Recommend
8 
 Thumb up
 Hide
11 Posts

Hammer of the Scots» Forums » Reviews

Subject: A wargamer review rss

Your Tags: Add tags
Popular Tags: [View All]
Paulo Inacio
Portugal
flag msg tools
badge
Avatar
mbmbmbmbmb
I know that this has already lots of reviews, but since i received it this Xmas and played it the last few days i had to review it. I'll start by saying that i like heavy hex&counters wargames. But i decided to try this light block wargame because i was interested in the theme (if you've seen Braveheart you know the theme).

The contents:
The box is strange, never seen one like this. The game map is made of card and it doesn't stay plane unless you leave it resting for a couple of days or you put a plexyglass board over it. But one can say it's nice; it shows Scotland divided in several regions with the nobles homes showing the respective heraldry; in the south there's also the England region; the regions are divided by black borders (indicating plane terrain) and/or red borders (indicating movement through mountais). The wooden blocks are ok but be carefull with the labels that you have to stick on the blocks, they can be damaged very easily. Yet, i must ask if they could find an uglier label for Wallace. These blocks represent the 14 scotish nobles, scotish regular forces (infantry, cavalry and archers) and english regular forces (infantry, archers, knights and hobelar); there's also blocks for a norse unit (a scot unit), a french cavalry (a scot unit that comes into play if some conditions apply), Edward I and a scotish king (that comes into play if some conditions apply). Sice the nobles can defect to either side each side has it's own noble blocks, except for Moray that never defects to the english side. The cards, well nothing special; there are 20 with numbers 1, 2 or 3 (more on that ahead) and 5 with events.

Victory.
Victory is related with controling the greater number of nobles, but there are other victory conditions like killing Edward II (Edward I is replaced by Edward II if Edward I dies or in the beginning of year 1307), killing the scotish king or controling the 14 nobles (for the scot) and 13 nobles for the english (in this case Moray has to be dead, since he never switches to the englis side).

Set up:
Easy. The english starts with 11 nobles, 2 english infantry and 4 more units that are randomly drawn from the english draw pool.
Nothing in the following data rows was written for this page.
Calculated properties

With DFT-r2SCAN, we obtain for rhombohedral Au3K2 (R-3m, rhombohedral) a magnetic moment of 0.0 μB/atom.
Calculations on Mn4AsF5 (C2) with r²SCAN+U yield a magnetic moment of 0.0 μB/atom.
With DFT-r2SCAN, we obtain for cubic Al3Li4H13 (I-43m, cubic) a magnetic moment of 0.0 μB/atom.
With DFT-HSE06, we obtain for rhombohedral MoCrO3 (R-3, rhombohedral) a magnetic moment of 0.0 μB/atom.
With DFT-r2SCAN, we obtain for V4C3H2 (R-3m) a magnetic moment of 0.0 μB/atom.
With r²SCAN+U, we obtain for Li4CuNi3O8 (C2/m) a magnetic moment of 0.1 μB/atom.
With r²SCAN+D4, we obtain for BiAsBr5Cl (P-1) a magnetic moment of 0.0 μB/atom.
Calculations on SrEu2BN3 (P4/mmm) with DFT-r2SCAN yield a magnetic moment of 2.0 μB/atom.
Calculations on cubic AlGaPt (F-43m, cubic) with DFT-r2SCAN yield a magnetic moment of 0.0 μB/atom.
With DFT-PBE, we obtain for cubic AuHf3N (Pm-3m, cubic) a magnetic moment of 0.0 μB/atom.
Calculations on rhombohedral Al3O4Cl (R-3, rhombohedral) with r²SCAN+rVV10 yield a magnetic moment of 0.0 μB/atom.
Calculations on monoclinic BaAs3 (C2/m, monoclinic) with r²SCAN+rVV10 yield a magnetic moment of 0.0 μB/atom.
Calculations on hexagonal VTaSc2C4 (P63/mmc, hexagonal) with DFT-r2SCAN yield a magnetic moment of 0.0 μB/atom.
With DFT-r2SCAN, we obtain for VMoAs2 (P63/mmc) a magnetic moment of 0.0 μB/atom.
Calculations on monoclinic Fe3Cu2O5 (C2/m, monoclinic) with r²SCAN+U yield a magnetic moment of 0.0 μB/atom.
With r²SCAN+rVV10, we obtain for hexagonal NbKO2 (P63/mmc, hexagonal) a magnetic moment of 0.0 μB/atom.
With DFT-PBE, we obtain for orthorhombic CuMg2 (Fddd, orthorhombic) a magnetic moment of 0.0 μB/atom.
With DFT-r2SCAN, we obtain for tetragonal YEuON (P4/nmm, tetragonal) a magnetic moment of 0.0 μB/atom.
With r²SCAN+rVV10, we obtain for Se18Br2 (C2) a magnetic moment of 0.0 μB/atom.
With DFT-HSE06, we obtain for Al4TiO8 (C2/m) a magnetic moment of 0.0 μB/atom.
Calculations on trigonal V5MnO6 (P-3m1, trigonal) with r²SCAN+U yield a magnetic moment of 0.2 μB/atom.
With DFT-HSE06, we obtain for tetragonal W2LaKO8 (I-4, tetragonal) a magnetic moment of 0.0 μB/atom.
With DFT-r2SCAN, we obtain for monoclinic V5TlSe8 (Cm, monoclinic) a magnetic moment of 0.7 μB/atom.
Calculations on monoclinic ordered Hg0.8Cd0.2S (C2, monoclinic) with DFT-r2SCAN yield a magnetic moment of 0.0 μB/atom.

{"compound": "Mo(CH3)Cl3 on Mo(110)", "method": "rev-vdW-DF2", "remark": "a bond is so stretched that an adsorbate may be little more than its pieces", "shortest Mo-Mo bond length at the adsorbate/surface interface [Å]": 2.50, "d_min(C–Mo), adsorbate C to surface Mo [Å]": 2.38, "d_min(H–Mo), adsorbate H to surface Mo [Å]": 2.06, "d_min(Cl–Mo), adsorbate Cl to surface Mo [Å]": 2.52, "Mo–C bond length in the adsorbate [Å]": 2.17, "r_max(C–H), adsorbate-internal bonds [Å]": 1.15}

Simulation summary

[rVV10] nickel(II) chromite (NiCr2O4) (Fd-3m): calculated band gap = 0.00 eV [measured: optical gap = 1.8 eV (spinel, ceramic, 298 K, UV-Vis absorption)]
[B3LYP] rhombohedral praseodymium orthoaluminate (remark: 4f levels left out): calculated band gap = 5.99 eV
[G0W0@r2SCAN, plus r2SCAN's shift by spin-orbit coupling] tetragonal platinum monosulfide, structure relaxed at the r²SCAN level: calculated band gap = 1.34 eV [measured: optical gap = 0.8 eV (300 K, direct)]
[vdW-DF3-opt2] indium monoiodide (InI) (Cmcm): calculated band gap = 1.19 eV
Simulation summary

1. a-InGaZnO (In:Ga:Zn = 2:1:1), In atom (bonded to 6 O at 2.11 to 2.44 Å) (the higher in coupling of 2 such), quenched structure 4, no defects: r2SCAN meta-GGA (remark: such values missed their lab check, which had only other elements; a learned potential made the glass) quadrupole coupling C_Q of ¹¹⁵In 54 MHz, field-gradient asymmetry η 0.82
2. amorphous InGaZnO4 of low density (4.75 g/cm³), In atom (bonded to 5 O; to 6 O without the defect; 2.61 Å from the defect) at interstitial H (charge -1; as a hydroxyl; nearest metals Zn at 2.5 Å, In at 2.6 Å, Zn at 2.6 Å, In at 3.0 Å and Zn at 3.0 Å): LAK on r2SCAN geometries (remark: such values missed their lab check, which had only other elements; a learned potential made the glass; it may ionize in a larger cell; metals trap two of the electrons, and in HSE06 such forms are almost never as stable as charge +1) quadrupole coupling C_Q of ¹¹⁵In -241 MHz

Simulation summary

* In3GaSe2S2 [P3m1], neutral In vacancy (site 2 of 3), under +1.5% of biaxial strain in the (0001) plane, 32-atom cell: vdW-DF-cx (remark: doubtful) total spin magnetic moment of the cell 0.000 Bohr magnetons, largest single-site spin moment (m_max) 0.000 Bohr magnetons
* MgCl2, sheet: LDA ionization potential 7.61 eV
* Al3In3P2Sb4 [Cm, no. 8]: PBE atomic volume 29.7 A^3/atom
* AsGa3In4P6 [Cm, no. 8], neutral phosphorus-site vacancy (site 2 of 6), supercell of 28 atoms: PBEsol theoretical HOMO-LUMO energy gap ΔE_HL 0.000 eV
* (1 1 0)-oriented half-Heusler NiSbSc surface [F-43m, no. 216], 19.2 Å thick: r2SCAN ionization potential 3.91 eV
* InSn [P63/mmc], (10-10) surface, 8.0 Å film: r2SCAN work function φ 4.27 eV
* (1 1 0)-oriented HfO4Ti surface [I41md, no. 109], 7.1 Å thick: PBEsol ionization potential 7.60 eV
* (1 0 0)-oriented tetragonal perovskite HfO3Sr surface, 5.7 Å thick: MACE-MPA-0 (machine-learned potential) surface energy per unit area 1.04 J m-2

Calculated properties

We ran PET-MAD-S 1.6 (machine-learned potential) on MnP-type NiSi in Pnma (+2% biaxial strain in the (001) plane) and found that its energy relative to the unstrained cell is 6.764 meV/atom and its mean in-plane stress, positive in tension is 4.434 GPa. We ran PBE+D4 on monoclinic ordered In₀.₅Ga₀.₅P₀.₆₂₅As₀.₃₇₅ in Cm and found that its theoretical band gap is 0.21 eV. We ran DFT-LDA on OsCoSb4 in P2/m (-1% biaxial strain in the (001) plane) and found that its energy relative to the unstrained cell is 3.732 meV/atom and its mean in-plane stress, positive in tension is -3.024 GPa. We ran DFT (PBEsol) on Ti2SnO6 in C222 (on the lattice of SnGe2O6) and found that its theoretical smallest direct gap is 3.799 eV. When wurtzite CdTe is calculated with MS2 (remark: doubtful: it includes the strain energy of another functional's geometry), the energy of formation is -0.39 eV per atom. When CdTe (F-43m) is measured, the formation enthalpy is -101 kJ/mol (at 298 K, by metal solution calorimetry). We ran DFT (PBEsol) on layered perovskite TiLaKO₄ (at a pressure of 5 GPa) and found that its lattice constant a is 3.775 Å, its lattice constant c is 13.15 Å, its density is 5.137 g/cm³, its mean distance to the nearest neighbour is 2.083 Å, its shortest distance from K to its first shell of neighbours is 2.609 Å and its longest distance from K to its first shell of neighbours is 2.676 Å. Experiment gives TiLaKO4 (P4/nmm) at ambient pressure a = 3.841, c = 13.47 Å (298 K, diffraction). We ran rev-vdW-DF2 on orthorhombic Sn₂SbS₂Cl₃ in Cmc2₁ and found that its volume is 28.1 Å³ per atom. We ran SCAN on BaPb2Sn3O9 in P4/mmm (+3% biaxial strain in the (001) plane) and found that its theoretical smallest direct gap is 1.232 eV. When KLaRu2O6 in Amm2 (+1.5% biaxial strain in the (001) plane) is calculated with rev-vdW-DF2, the volume is 12.6 Å³ per atom. We ran PET-OMat-S (machine-learned potential) on rocksalt HgS in Fm3̄m and found that its bulk modulus is 60 GPa. In the lab, HgS (cinnabar, P3121) shows a bulk modulus of 19.4 GPa (powder, compressibility data). We ran GFN1-xTB (tight binding) on rhombohedral AlP in R3̄m (at a pressure of 12 GPa) and found that its volume is 19.6 Å³ per atom. When hexagonal La₂GeMoN₄ in P6̄m2 is calculated with DFT (PBEsol) (remark: doubtful), the energy of formation is -0.50 eV per atom.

Computed values

Formula & Space group & System & Theory & Remark & E_surf [J/m²] \\
\hline
tetragonal SrPtAgGa2(100) surface & P4/nmm, no. 129 & 4.4 Å thick film & PET-OMat-S (machine-learned potential) & - & 0.66 \\
tetragonal Pt2Ni5(001) surface & I4/mmm, no. 139 & 12.0 Å thick film & MEAM (force field) & - & 2.12 \\
tetragonal AgHg2BSe4(100) surface & I-4, no. 82 & 14.4 Å thick film & r2SCAN+D4 & doubtful: it includes the strain energy of another functional's geometry & 0.53 \\
orthorhombic Ba6Au2Al(100) surface & Fmmm, no. 69 & 8.5 Å thick film & HISS & doubtful: it includes the strain energy of another functional's geometry & 0.38 \\
rhombohedral Ga4AlP3As2(11-20) surface & R3m, no. 160 & 5.9 Å thick film & r2SCAN & - & 0.90 \\
tetragonal Mg4MnPd5(110) surface & P4/mmm, no. 123 & 4.3 Å thick film & SevenNet-l3i5 (machine-learned potential) & not the ground state & 1.03 \\
Au2Zn3 & P-3m1 & (11-20) surface, 8.6 Å film & r2SCAN+D3(BJ) & - & 1.22 \\
cubic IrCo2Ga(110) surface & F-43m, no. 216 & 4.1 Å thick film & PBEsol & - & 2.00 \\
orthorhombic SrCo2GeN(100) surface & Cmcm, no. 63 & 3.9 Å thick film & r2SCAN+rVV10 & - & 1.57 \\
monoclinic Sc3SbSe2(010) surface & C2/c, no. 15 & 5.9 Å thick film & r2SCAN+SOC & doubtful: it includes the strain energy of another functional's geometry & 0.92 \\
hexagonal CdZn2S2Se(10-10) surface & P63mc, no. 186 & 3.4 Å thick film & SevenNet-l3i5 (machine-learned potential) & - & 0.23 \\
MnCu2Al Heusler alloy(110) surface & - & 8.3 Å thick film & LDA & doubtful: it includes the strain energy of another functional's geometry & 1.93 \\
cubic NaTl2AlF6(110) surface & Fm-3m, no. 225 & 5.9 Å thick film & vdW-DF3-opt2 & doubtful: it includes the strain energy of another functional's geometry & 0.46 \\
Mn2HfWO8 & Cmmm & (010) surface, 7.0 Å film & HSE06 & not the ground state & 0.18 \\
tetragonal AgCu5(110) surface & P4/mmm, no. 123 & 7.5 Å thick film & r2SCAN+SOC & doubtful: it includes the strain energy of another functional's geometry & 1.48 \\
Ca3Sn & P63/mmc & (0001) surface, 8.3 Å film & HSE06 & doubtful: it includes the strain energy of another functional's geometry & 0.66 \\
IrIn3 & Cmcm & (010) surface, 9.6 Å film & PBEsol & - & 0.92 \\
tetragonal Rb2CdCl2Br2(001) surface & I4/mmm, no. 139 & 8.4 Å thick film & PBEsol & - & 0.08 \\
orthorhombic La2Ru2Al(100) surface & Immm, no. 71 & 4.0 Å thick film & rev-vdW-DF2 & doubtful: it includes the strain energy of another functional's geometry & 1.21 \\
orthorhombic Sc7Ge2Te2(010) surface & Imm2, no. 44 & 20.6 Å thick film & r2SCAN & - & 1.48 \\
tetragonal Mg4ScRh5(110) surface & P4/mmm, no. 123 & 6.6 Å thick film & r2SCAN+SOC & doubtful: it includes the strain energy of another functional's geometry & 1.77 \\
Ti2VSi2Ge & Cmmm & (100) surface, 10.6 Å film & HSE06 & doubtful: it includes the strain energy of another functional's geometry & 1.62 \\
tetragonal HfNbPd(100) surface & P4/nmm, no. 129 & 5.1 Å thick film & r2SCAN & - & 2.28 \\
tetragonal LiAg3Cl4(100) surface & I-42m, no. 121 & 8.7 Å thick film & HSE06 & - & 0.29 \\
orthorhombic YScGe2(010) surface & Pmc21, no. 26 & 11.1 Å thick film & PBEsol & - & 1.62 \\
rhombohedral Sc2PBi(11-20) surface & R-3m, no. 166 & 3.8 Å thick film & r2SCAN & - & 0.94 \\
monoclinic Ba2CaAg2S4(010) surface & C2/m, no. 12 & 8.1 Å thick film & vdW-DF-C09 & doubtful: it includes the strain energy of another functional's geometry & 1.17 \\
tetragonal SrCaNb2O6(100) surface & I-42m, no. 121 & 5.6 Å thick film & r2SCAN+rVV10 & - & 1.52 \\
monoclinic fergusonite LuNbO4(010) surface & - & 10.8 Å thick film & HSE06 & - & 1.23 \\
tetragonal SrHfIr2Al(100) surface & I-4m2, no. 119 & 17.0 Å thick film & PBEsol & - & 1.51 \\
hexagonal Mn2ZnC(10-10) surface & P63/mmc, no. 194 & 12.2 Å thick film & MACE-MPA-0 (machine-learned potential) & - & 2.27 \\
hexagonal IrAl2(10-10) surface & P-62m, no. 189 & 12.3 Å thick film & PET-OMAD-S (machine-learned potential) & - & 1.90 \\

Simulation summary

DFT (PBEsol) gives a neutral O vacancy (VO) (next to 1 W) in WO3 (No. 129) (32 atoms/cell) a largest host-atom relaxation distance of 0.349 Å.
r2SCAN meta-GGA gives a neutral native Ga interstitial (Ga_i) in GaBPAs (No. 156) (36 atoms/cell) a largest host-atom relaxation distance of 1.394 Å.
r2SCAN meta-GGA predicts that a neutral H interstitial defect (H_i) in B2 CaTl (32 atoms/cell) has a largest host-atom relaxation distance of 0.286 Å.
DFT (PBE) gives a neutral native Ir interstitial (Ir_i) in Rb2IrF6 (No. 164) (27 atoms/cell) a largest host-atom relaxation distance of 1.644 Å.
DFT (PBEsol) gives a neutral native Te interstitial (Te_i) in MnTe (No. 164) (36 atoms/cell) a largest host-atom relaxation distance of 2.309 Å.
DFT (PBEsol) predicts that a neutral H interstitial defect (H_i) in InGaAl2Se6 (No. 146) (30 atoms/cell) has a largest host-atom relaxation distance of 0.416 Å.
PBE+D3(BJ) gives a neutral native S interstitial (S_i) in BiSb3S3Te3 (No. 8) (30 atoms/cell) a largest host-atom relaxation distance of 0.903 Å.
DFT (PBEsol) predicts that a neutral native H interstitial (H_i) in RbMgHBr2 (No. 47) (30 atoms/cell) has a largest host-atom relaxation distance of 0.425 Å.
DFT (PBEsol) gives a neutral O interstitial in MgZnO2 (R3m) (28-atom cell) a largest host-atom relaxation distance of 0.741 Å.
DFT (PBEsol) gives a neutral native Bi interstitial (Bi_i) in Cs2NaBiF6 (No. 123) (30 atoms/cell) a largest host-atom relaxation distance of 0.581 Å.
DFT (PBE) predicts that a neutral H interstitial defect (H_i) in In2NAs (No. 160) (28-atom supercell, -2% in-plane biaxial strain, (0001)-oriented in the ordered crystal's frame) has a largest host-atom relaxation distance of 0.616 Å.
DFT (PBE) predicts that a neutral O interstitial defect (O_i) in CrMoCN (No. 25) (32 atoms/cell) has a largest host-atom relaxation distance of 0.595 Å.
DFT (PBEsol) predicts that a neutral H interstitial defect (H_i) in ThAu (No. 63) ((001)-oriented, in-plane biaxial strain of +1.5%, supercell size 24 atoms) has a largest host-atom relaxation distance of 0.132 Å.
DFT (PBEsol) gives a neutral H interstitial in In2AlSb2As (P3m1) (24-atom cell) a largest host-atom relaxation distance of 0.552 Å.
r2SCAN meta-GGA gives a neutral native C interstitial (C_i) in Hf3CN2 (No. 11) (24 atoms/cell) a largest host-atom relaxation distance of 1.296 Å.
DFT (PBEsol) predicts that a neutral N interstitial defect (N_i) in Mo2GaC MAX phase (32 atoms/cell) has a largest host-atom relaxation distance of 0.196 Å.
r2SCAN meta-GGA predicts that a neutral native Se interstitial (Se_i) in CdZn5Se5Te (No. 8) (36 atoms/cell) has a largest host-atom relaxation distance of 1.049 Å.
r2SCAN meta-GGA predicts that a neutral H interstitial in Sn3GeO8 (Pmmm) (24-atom cell) has a largest host-atom relaxation distance of 0.260 Å.
DFT (PBE) gives a neutral Cu interstitial defect (Cu_i) in Zn3SSe2 (No. 156) (24 atoms/cell) a largest host-atom relaxation distance of 0.189 Å.
PBE+D3(BJ) gives a neutral H interstitial defect (H_i) in InGaS2 (No. 187) (32 atoms/cell) a largest host-atom relaxation distance of 0.285 Å.
DFT-LDA gives a neutral H interstitial defect (H_i) in MnRhP4 (No. 10) (24 atoms/cell) a largest host-atom relaxation distance of 0.104 Å.
DFT (PBEsol) predicts that a neutral Li interstitial defect (Li_i) in SiGe (No. 6) (32 atoms/cell) has a largest host-atom relaxation distance of 0.092 Å.
DFT (PBEsol) gives a neutral Li interstitial defect (Li_i) in cassiterite (SnO2) (24 atoms/cell) a largest host-atom relaxation distance of 0.122 Å.
rev-vdW-DF2 predicts that a neutral Cu interstitial defect (Cu_i) in MoSeTe (No. 164) (24 atoms/cell) has a largest host-atom relaxation distance of 0.099 Å.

The scot starts with the nobles Bruce, Galloway and Moray (who never defect to the english side), Wallace and 4 infantry units. Each palyer is dealt an hand of five cards.

Fog of War:
When playing each player sits on opposite sides so you can only see the labels on your own units. But during the game you'll know more or less acurately where everyone is.

The game:
Each round represents 1 year and within each year there are 5 turns(corresponding to the 5 cards that one receives). In the beginning of each turn each player selects a card and they reveal it simultaneously. If both played a number card the one that played the highest moves first this turn, in case of ties english goes first; if one of the players played an event card the event is resolved first (and this player wont be able to move any units, except for the event in itself); if both players played an event card the events are resolved (english first) and then the year ends abruptly (no more card play till next year). The number in the card represents the number of block groups that you can move, the same is to say from how many regions you can move. When you move you have to obey some rules. Some units have a move of 2 and others 3. when you cross a red border or enter a region with enemy units you must stop. Also you must obey border limits, this means that in all your movements you can cross black borders with a maximum of 6 blocks and red borders with a maximum of 2 blocks. Who understands this rule? Does this mean that hey! this 2 units have crossed the mountains and the rest of the troops feels tired by that?! Do they have to pay for taxis and they can only afford for 8 guys??!. Well, when the first player ends his movements the other player executes his movements (if he played a numbered card). In doing so he can reinforce regions where his enemy moved to, leave regions that the enemy entered but he has to leave the same number of blocks as the enemy has there, and so on. If a region contains opposing blocks a battle ensues.

Battle:
At start each block has a strength of 4 or 3 (this is the number of d6 you roll in combat), has they suffer casualties the blocks are rotated to indicate it's new strength. When you suffer the last hit the block goes back to the draw pool except for some blocks (like Wallace) that are removed from play. Each block has also a move factor (2 or 3) and a combat factor, for example A3, B4, B2, C2, C3, etc. This means that in battle defending A's roll first, then attacking A's roll, the defending B's roll and so on. The number after the letter means that you have to score equal or less to score a hit. Remember the strngth of the unit tells the number of dice to roll, so a strength 4 unit with combat factor A3 would roll 4d6 and score a hit for each 1, 2 or 3 rolled. Combat is not simultaneous, so after each roll the opponent suffers the corresponding hits starting by it's stronger unit. Each battle has 3 rounds (a round ends after all units have rolled its dice). If the attacker after the 3rd round did not elliminate the enemy hi has to retreat. It is possible that when an unit has it's turn to roll it may instead retreat (eiter attacker or defender can do it). There's also rules for reserves. For example, player 1 attacks a region containing player 2 units with block groups coming from 2 different regions, then player 2 reinforces that same region with block coming from another region. In this case the attacker must choose one of its 2 groups as the main attacker being the other group the reserves; the reinforcing group of the defender is also a reserve. Reserves only enter combat in the 2nd combat round.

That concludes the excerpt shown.